Normally you just don't care about a bit loss in precision and use np.testing.assert_almost_equal or similar functions that let you test for a specific absolute and/or relative difference.
In case you want to do it with much higher precision you need to use a type that has infinite or at least user-defined precision: decimal.Decimal or fractions.Fraction or switch to a symbolic math library like sympy.
I was testing some code which, among other things, runs a linear regression of the form y = m * x + b on some data. To keep things simple, I set my x and y data equal to each other, expecting the model to return one for the slope and zero for the intercept. However, that's not what I saw. Here's a super boiled-down example, taken mostly from the numpy docs:
>>> y = np.arange(5)
>>> x = np.arange(5)
>>> A = np.vstack([x, np.ones(5)]).T
>>> np.linalg.lstsq(A, y)
(array([ 1.00000000e+00, -8.51331872e-16]), array([ 7.50403936e-31]), 2, array([ 5.78859314, 1.22155205]))
>>> # ^slope ^intercept ^residuals ^rank ^singular values
Numpy finds the exact slope of the true line of best fit (one), but reports an intercept that, while very very small, is not zero. Additionally, even though the data can be perfectly modeled by a linear equation y = 1 * x + 0, because this exact equation is not found, numpy reports a tiny but non-zero residual value.

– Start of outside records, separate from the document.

Output of a DFT surrogate for known or invented materials.

Formula; Symmetry; Functional; Plasmonic quality −ε1/ε2 at 633 nm
orthorhombic SrAg10Pd2; Fmmm; ML-r²SCAN; 1.40
triclinic AcAl2CrMo5W4; P-1; ML-r²SCAN; 0.00
monoclinic Mg3RhPt2; P2/m; ML-r²SCAN; 0.68
tetragonal Ti5Mg4Pt4; I4/m; ML-r²SCAN; 0.14
tetragonal Sr2NiInN; P4/mmm; ML-r2SCAN+rVV10; 0.56
orthorhombic Ag12SnBiPd2Pt9; Ima2; ML-r²SCAN; 0.42
tetragonal Y2Rh3FSi4; P-4m2; ML-r²SCAN; 0.23
orthorhombic Y2Ag4In3; Cmce; ML-r²SCAN; 0.58
Ba3Ca2Al4In3Ag4; Cmce; ML-r²SCAN; 0.21
monoclinic La3Hf6Zn9Pd14Au3; C2/m; ML-r²SCAN; 0.21
tetragonal Ba2PtZn3Si4; P-4m2; ML-r²SCAN; 0.03
tetragonal CrNi31; I4/mmm; ML-r²SCAN; 0.61
tetragonal Sc2BiCs; I-42d; ML-r2SCAN+rVV10; 0.03
tetragonal Au5PtSi2; I4/mcm; ML-r²SCAN; 0.29
monoclinic Li3Zn13GaPd3; Cc; ML-r²SCAN; 0.65
cubic RhIrCuSi; F-43m; ML-r²SCAN; 0.06
tetragonal NbPd9As2; P4/mmm; ML-r²SCAN; 0.06
tetragonal Pd5AgPo; P4/mmm; ML-r²SCAN; 0.44
tetragonal Ca4Co2Cu; I-42d; ML-r²SCAN; 0.36
AgPd2AlGa2; P-3m1; ML-r²SCAN; 0.41
BaPd3; Pmmn; ML-r²SCAN; 0.07
hexagonal Ti4NPbC2; P-6m2; ML-r²SCAN; 0.00
monoclinic Cu6Ni15SnRh8Au15; C2/m; ML-r²SCAN; 0.57
hexagonal MnZn3Ga3Cu2Ni3; P-6; ML-r²SCAN; 0.23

As a sanity check, I tried this out in R (my "native" language), and observed similar results:
> x <- c(0 : 4)
> y <- c(0 : 4)
> lm(y ~ x)
Call:
lm(formula = y ~ x)
Coefficients:
(Intercept) x
-3.972e-16 1.000e+00
My question is, why and under what circumstances does this happen? Is it an artifact of looking for a model with a perfect fit, or is there always a tiny bit of noise added to regression output that we usually just don't see? In this case, the answer is almost certainly close enough to zero, so I'm mainly driven by academic curiosity. However, I also wonder if there are cases where this effect could be magnified to be nontrivial relative to the data.

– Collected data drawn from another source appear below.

- (Ta2O5)0.613(HfO2)0.29(TiO2)0.097 glass: ML-r²SCAN (remark: a learned potential made the glass) εs 18.8
- (Bi2O3)0.562(MgO)0.328(SrO)0.109 glass: ML-r²SCAN (remark: a learned potential made the glass) εs 20.7
- (Al2O3)0.53(Ta2O5)0.47 glass: ML-r²SCAN (remark: a learned potential made the glass) εs 12.3
- ZnO–SnO2–In2O3 glass (46.2 mol% ZnO, 44 mol% SnO2, 9.9 mol% In2O3): ML-r²SCAN (remark: a learned potential made the glass) εs 15.0
- (HfO2)0.969(La2O3)0.031 glass: ML-r²SCAN (remark: a learned potential made the glass) εs 19.6
- (ZnO)0.59(WO3)0.21(GeO2)0.2 glass: ML-r²SCAN (remark: a learned potential made the glass) εs 11.6
- amorphous Zr71Pb20Zn9 oxide: ML-r²SCAN (remark: a learned potential made the glass) εs 23.4
- (SiO2)0.72(TeO2)0.28 glass: ML-r²SCAN (remark: a learned potential made the glass) εs 6.55
- amorphous Ni73P14Ba13 oxide: ML-r²SCAN (remark: a learned potential made the glass) εs 11.0
- (P2O5)0.265(PbO)0.485(Nb2O5)0.152(Bi2O3)0.098 glass: ML-r²SCAN (remark: a learned potential made the glass) εs 17.4
- amorphous Hf76Sc16Si8 oxide: ML-r²SCAN (remark: a learned potential made the glass) εs 17.8
- Ge41Te13Se46 glass (at.%): ML-r²SCAN (remark: a learned potential made the glass) εs 15.7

I've probably revealed this by now, but I have basically no understanding of lower-level programming languages, and while I once had a cursory understanding of how to do this sort of linear algebra "by hand", it has long ago faded from my mind.

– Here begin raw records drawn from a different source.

Surrogate-model predictions for known or invented materials (not first-principles results)

Na2CuInP2 (Ibam)
functional: ML-DFT (r2SCAN)
effective mass (holes): 0.5 m_0

a-Sr0.8Nb0.2O1.3/Ge
functional: ML-r²SCAN with hybrid band edges
remark: a learned potential made the glass; this method failed a lab check
conduction band offset (CBO, barrier for electrons): 2.1 eV

Fm-3m NaBr(100) on I4/mmm La2O2Te(103), fit 2
functional: ML-r²SCAN+rVV10
remark: this method failed a lab check
work of separation per unit area: 0.5 J/m²

Al(100)/SrY2O4(001)
functional: ML-r²SCAN+rVV10
remark: this method failed a lab check
work of separation per unit area: 1.2 J/m²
## GdGe₈Ga₂ (C2/m, monoclinic)
ML-r2SCAN meta-GGA results
lowest of the three principal unscreened plasma energies: 1.53 eV

## Sc4InP2Te (P2/m)
ML-r2SCAN meta-GGA results
lowest of the three principal unscreened plasma energies: 2.11 eV

## Y₆Ge₂SbPt₃ (C2/m, monoclinic)
ML-r2SCAN+rVV10 results
lowest of the three principal unscreened plasma energies: 2.03 eV

## Dy4Ga6Ni3Ge2Pt (P3m1)
ML-r2SCAN meta-GGA results
lowest of the three principal unscreened plasma energies: 2.33 eV

## Ag₆IrZn₅ (Cmmm, orthorhombic)
ML-r2SCAN meta-GGA results
lowest of the three principal unscreened plasma energies: 4.91 eV

## Ca3Mg8In4 (P63mc)
ML-r2SCAN meta-GGA results
lowest of the three principal unscreened plasma energies: 2.53 eV

## CuMg₂Zn₃C₈ (R3m, rhombohedral)
ML-r2SCAN+U results
lowest of the three principal unscreened plasma energies: 1.31 eV

## ordered Ba₀.₅Ca₀.₅Zn₅ (Pmmm, orthorhombic)
ML-r2SCAN meta-GGA results
lowest of the three principal unscreened plasma energies: 4.53 eV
crystal & symmetry & method & result \\
\hline
Cr1 Pt6 Rh5 & Immm & ML-r2SCAN meta-GGA & 550 nm reflectance 75.4 % \\
Ca1 Te2 Y1 & Fd$\bar{3}$m & ML-r2SCAN meta-GGA & speed of sound (transverse waves) 2.41 km s⁻¹ \\
Mg2 O7 Ta2 & C2/c & ML-r2SCAN shifted to the HSE06 gap & 589 nm birefringence 0.059 \\
In2AlCrO6 & R3 & ML-r2SCAN+U & first-order pressure coefficient of the electronic gap 10 meV/GPa \\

A fitted model's guesses for materials that may not exist

[ML-r2SCAN+rVV10] film of Cd(0001) on rock salt-type KBr(001) (remark: this method failed a lab check): contact angle = 112 degrees
[ML-r2SCAN+rVV10] film of Al(001) on anti-anatase-type Mo₂N(101) (remark: this method failed a lab check): contact angle = 0 degrees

It looks like numerical error, the y-intercept is extremely small.
Python, and numpy included, uses double precision floating point numbers by default. These numbers are formatted to having a 52 bit coefficient (see this for floating point explanation, and this for scientific notation explanation of "base")
In your case, you found a y-intercept of ~4e-16. As it turns out, a 52 bit coefficient has roughly 2e-16 accuracy. Basically, in the regression, you subtracted a number on the order of 1 from something closely resembling itself, and hit the numerical precision of double floating point.